**EXERCISE GOAL**. For this exercise, return exactly the lines of the material below that begin at the one with "Hf3Zn (Pmm2), on the lattice of Ti3Zn" and stop after the one with "(400 °C) -1.7".
##############################
Calculated properties

W3GeSi5 (No. 44), (001) plane strained biaxially by -1.6%
functional: WC
D(E) averaged from about 0.2 eV below to about 0.2 eV above EF: 0.119 states/eV per atom

Ba2CdGeO5 (No. 25), under an applied pressure of 12 GPa
functional: LAK
D(E) averaged from about 0.2 eV below to about 0.2 eV above EF: 0.151 states/eV per atom

TiSi (Cmmm)
functional: PBEsol
D(E) averaged from about 0.2 eV below to about 0.2 eV above EF: 0.570 states/eV per atom
average Fermi velocity: 4.661 10⁵ m/s

Hg3SeTe2 (No. 21)
functional: TPSS
D(E) averaged from about 0.2 eV below to about 0.2 eV above EF: 0.034 states/eV per atom

NiAs-type PtBi (P63/mmc)
functional: PBEsol
remark: doubtful
D(E) averaged from about 0.2 eV below to about 0.2 eV above EF: 0.477 states/eV per atom

FeCl2, sheet
functional: PBEsol
D(E) averaged from about 0.2 eV below to about 0.2 eV above EF: 0.710 states/eV per atom
spin polarization near EF: -100 %
average in-plane Young's modulus of the sheet: 40.85 N/m
maximum spin magnetic moment on a single atom: 3.415 μ_B

Ni (Im-3m), at 2.5 GPa
functional: r2SCAN
D(E) averaged from about 0.2 eV below to about 0.2 eV above EF: 1.653 states/eV per atom
average Fermi velocity: 3.231 10⁵ m/s

Ta3W3N4 (No. 99), [001] axis strained uniaxially by +0.75%
functional: r2SCAN+rVV10
D(E) averaged from about 0.2 eV below to about 0.2 eV above EF: 0.260 states/eV per atom

VNbC2 (P-6m2)
functional: PBEsol
D(E) averaged from about 0.2 eV below to about 0.2 eV above EF: 0.273 states/eV per atom

ScP2S4I (P4/mmm), at 4.5 GPa
functional: PBEsol+SOC
D(E) averaged from about 0.2 eV below to about 0.2 eV above EF: 0.276 states/eV per atom

LaNi2SnSi (I4mm)
functional: RPBE
D(E) averaged from about 0.2 eV below to about 0.2 eV above EF: 0.771 states/eV per atom

ZrTiGe2 (Amm2)
functional: AM05
D(E) averaged from about 0.2 eV below to about 0.2 eV above EF: 0.423 states/eV per atom

Pd
functional: r2SCAN
D(E) averaged from about 0.2 eV below to about 0.2 eV above EF: 2.076 states/eV per atom
average Fermi velocity: 2.879 10⁵ m/s
G_VRH: 41.22 GPa
Young's modulus E in the Hill approximation: 115.2 GPa
elastic tensor component C11: 215.0 GPa
elastic tensor component C12: 171.6 GPa
experiment: shear modulus 44.1 GPa (polycrystal, 293 K), Young's modulus 123 GPa (polycrystal, 293 K), C11 227.1 GPa (single crystal, 300 K), C12 177.1 GPa (single crystal, 293 K, ultrasonic)

KTiSe2 (No. 160), -4.5% equibiaxial strain in (0001), other strain components zero
functional: PBEsol
D(E) averaged from about 0.2 eV below to about 0.2 eV above EF: 0.592 states/eV per atom
average Fermi velocity: 3.227 10⁵ m/s
maximum spin magnetic moment on a single atom: 0.000 μ_B
E_strained − E_unstrained: 28.65 meV per atom
⟨σ∥⟩ (tension positive): -5.037 GPa

VPtNi2Si4 (No. 6)
functional: LDA
D(E) averaged from about 0.2 eV below to about 0.2 eV above EF: 0.605 states/eV per atom
maximum spin magnetic moment on a single atom: 0.000 μ_B

B3InN2As2 (P3m1)
functional: LDA
D(E) averaged from about 0.2 eV below to about 0.2 eV above EF: 0.060 states/eV per atom

Ni3Cu3Si2 (No. 166)
functional: r2SCAN
D(E) averaged from about 0.2 eV below to about 0.2 eV above EF: 0.377 states/eV per atom

Tl2AgTiF6 (No. 225), +1.5% equibiaxial strain in (001), other strain components zero
functional: PBE
remark: doubtful
D(E) averaged from about 0.2 eV below to about 0.2 eV above EF: 0.607 states/eV per atom

NbMoSSe3 (No. 156), [1-100] axis strained uniaxially by +2%
functional: PBE
D(E) averaged from about 0.2 eV below to about 0.2 eV above EF: 0.459 states/eV per atom

WReS4, 2D sheet
functional: LDA
D(E) averaged from about 0.2 eV below to about 0.2 eV above EF: 0.465 states/eV per atom

Hf3Zn (Pmm2), on the lattice of Ti3Zn
functional: PBE
D(E) averaged from about 0.2 eV below to about 0.2 eV above EF: 0.742 states/eV per atom
average Fermi velocity: 2.766 10⁵ m/s

PtNi2 (No. 139)
functional: PBE
D(E) averaged from about 0.2 eV below to about 0.2 eV above EF: 1.570 states/eV per atom
average Fermi velocity: 2.846 10⁵ m/s
spin polarization near EF: -70.32 %
maximum spin magnetic moment on a single atom: 0.708 μ_B

Pt4SiGe3 (No. 6), (010) plane strained biaxially by -0.5%
functional: PW91
D(E) averaged from about 0.2 eV below to about 0.2 eV above EF: 0.242 states/eV per atom

Fe3Ni (No. 123)
functional: PBEsol
D(E) averaged from about 0.2 eV below to about 0.2 eV above EF: 1.150 states/eV per atom
average Fermi velocity: 2.363 10⁵ m/s
spin polarization near EF: -55.11 %
maximum spin magnetic moment on a single atom: 2.582 μ_B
Computed values

Task: estimate the transition-state theory on ωB97M(2)//PBE0-D3(BJ) result for the gas-phase reaction Hf(NMe2)3(OMe) → HfH(NMe2)3 + HCHO (remark: not checked against measurements; the saddle lies below the separated products).
Answer: log10 of the high-pressure rate constant in s⁻¹ (200 °C) -13.5, log10 of the high-pressure rate constant in s⁻¹ (300 °C) -8.8 and log10 of the high-pressure rate constant in s⁻¹ (400 °C) -5.5

Task: estimate the transition-state theory on PBE0-D3(BJ) result for the gas-phase reaction ZnCl(StBu) → ZnCl(SH) + Me2C=CH2 (remark: not checked against measurements).
Answer: log10 of the high-pressure rate constant in s⁻¹ (200 °C) -8.6, log10 of the high-pressure rate constant in s⁻¹ (300 °C) -4.5 and log10 of the high-pressure rate constant in s⁻¹ (400 °C) -1.7

Q: What does transition-state theory on CCSD(T)//PBE0-D3(BJ) give for the gas-phase reaction CrO2(OiPr)2 → CrO2(OH)(OiPr) + propene (remark: not checked against measurements)?
A: The log10 of the high-pressure rate constant in s⁻¹ (200 °C) is -10.8, the log10 of the high-pressure rate constant in s⁻¹ (300 °C) is -6.5 and the log10 of the high-pressure rate constant in s⁻¹ (400 °C) is -3.4.

Task: estimate the transition-state theory on ωB97M-V//PBE0-D3(BJ) result for the gas-phase reaction Y(vinyl)3 → YH(vinyl)2 + C2H2 (remark: not checked against measurements; the saddle lies below the separated products).
Answer: log10 of the high-pressure rate constant in s⁻¹ (200 °C) -4.1, log10 of the high-pressure rate constant in s⁻¹ (300 °C) -0.5 and log10 of the high-pressure rate constant in s⁻¹ (400 °C) 1.6

Q: What does transition-state theory on ωB97M(2)//PBE0-D3(BJ) give for the gas-phase reaction Sn(NMe2)2 → SnH(NMe2) + MeN=CH2 (remark: not checked against measurements)?
A: The log10 of the high-pressure rate constant in s⁻¹ (200 °C) is -2.7, the log10 of the high-pressure rate constant in s⁻¹ (300 °C) is 0.1 and the log10 of the high-pressure rate constant in s⁻¹ (400 °C) is 2.1.

Task: estimate the transition-state theory on ωB97M-V//PBE0-D3(BJ) result for the gas-phase reaction SiH2(NEt2)2 → SiH2(NHEt)(NEt2) + C2H4 (remark: not checked against measurements).
Answer: log10 of the high-pressure rate constant in s⁻¹ (200 °C) -18.9, log10 of the high-pressure rate constant in s⁻¹ (300 °C) -13.3 and log10 of the high-pressure rate constant in s⁻¹ (400 °C) -9.3

Task: estimate the transition-state theory on r2SCAN-D4//PBE0-D3(BJ) result for the gas-phase reaction V(NHMe)4 → VH(NHMe)3 + HN=CH2 (remark: not checked against measurements; the saddle lies below the separated products).
Answer: log10 of the high-pressure rate constant in s⁻¹ (200 °C) -8.0, log10 of the high-pressure rate constant in s⁻¹ (300 °C) -4.2 and log10 of the high-pressure rate constant in s⁻¹ (400 °C) -1.5

Task: estimate the transition-state theory on ωB97M-V//PBE0-D3(BJ) result for the gas-phase reaction SnCl3(OiPr) → SnCl3(OH) + propene (remark: not checked against measurements).
Answer: log10 of the high-pressure rate constant in s⁻¹ (200 °C) -11.7, log10 of the high-pressure rate constant in s⁻¹ (300 °C) -7.2 and log10 of the high-pressure rate constant in s⁻¹ (400 °C) -4.0

Q: What does transition-state theory on ωB97M(2)//PBE0-D3(BJ) give for the gas-phase reaction GaMe2(iBu) → GaHMe2 + Me2C=CH2 (remark: not checked against measurements)?
A: The log10 of the high-pressure rate constant in s⁻¹ (200 °C) is -2.3, the log10 of the high-pressure rate constant in s⁻¹ (300 °C) is 0.3 and the log10 of the high-pressure rate constant in s⁻¹ (400 °C) is 2.2.

Q: What does transition-state theory on ωB97M-V//PBE0-D3(BJ) give for the gas-phase reaction Zr(iBu)(NMe2)3 → ZrH(NMe2)3 + Me2C=CH2 (remark: not checked against measurements)?
A: The log10 of the high-pressure rate constant in s⁻¹ (200 °C) is -0.6, the log10 of the high-pressure rate constant in s⁻¹ (300 °C) is 1.8 and the log10 of the high-pressure rate constant in s⁻¹ (400 °C) is 3.5.

Task: estimate the transition-state theory on r2SCAN-D4//PBE0-D3(BJ) result for the gas-phase reaction BMe2(NiPr2) → BHMe2 + iPrN=CMe2 (remark: not checked against measurements).
Answer: log10 of the high-pressure rate constant in s⁻¹ (200 °C) -8.1, log10 of the high-pressure rate constant in s⁻¹ (300 °C) -4.3 and log10 of the high-pressure rate constant in s⁻¹ (400 °C) -1.6

Q: What does transition-state theory on ωB97M-V//PBE0-D3(BJ) give for the gas-phase reaction As(OEt)3 → AsH(OEt)2 + MeCHO (remark: not checked against measurements)?
A: The log10 of the high-pressure rate constant in s⁻¹ (200 °C) is -11.1, the log10 of the high-pressure rate constant in s⁻¹ (300 °C) is -6.9 and the log10 of the high-pressure rate constant in s⁻¹ (400 °C) is -4.0.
##############################
**SOLUTION TO THE EXERCISE**.
Hf3Zn (Pmm2), on the lattice of Ti3Zn
functional: PBE
D(E) averaged from about 0.2 eV below to about 0.2 eV above EF: 0.742 states/eV per atom
average Fermi velocity: 2.766 10⁵ m/s

PtNi2 (No. 139)
functional: PBE
D(E) averaged from about 0.2 eV below to about 0.2 eV above EF: 1.570 states/eV per atom
average Fermi velocity: 2.846 10⁵ m/s
spin polarization near EF: -70.32 %
maximum spin magnetic moment on a single atom: 0.708 μ_B

Pt4SiGe3 (No. 6), (010) plane strained biaxially by -0.5%
functional: PW91
D(E) averaged from about 0.2 eV below to about 0.2 eV above EF: 0.242 states/eV per atom

Fe3Ni (No. 123)
functional: PBEsol
D(E) averaged from about 0.2 eV below to about 0.2 eV above EF: 1.150 states/eV per atom
average Fermi velocity: 2.363 10⁵ m/s
spin polarization near EF: -55.11 %
maximum spin magnetic moment on a single atom: 2.582 μ_B
Computed values

Task: estimate the transition-state theory on ωB97M(2)//PBE0-D3(BJ) result for the gas-phase reaction Hf(NMe2)3(OMe) → HfH(NMe2)3 + HCHO (remark: not checked against measurements; the saddle lies below the separated products).
Answer: log10 of the high-pressure rate constant in s⁻¹ (200 °C) -13.5, log10 of the high-pressure rate constant in s⁻¹ (300 °C) -8.8 and log10 of the high-pressure rate constant in s⁻¹ (400 °C) -5.5

Task: estimate the transition-state theory on PBE0-D3(BJ) result for the gas-phase reaction ZnCl(StBu) → ZnCl(SH) + Me2C=CH2 (remark: not checked against measurements).
Answer: log10 of the high-pressure rate constant in s⁻¹ (200 °C) -8.6, log10 of the high-pressure rate constant in s⁻¹ (300 °C) -4.5 and log10 of the high-pressure rate constant in s⁻¹ (400 °C) -1.7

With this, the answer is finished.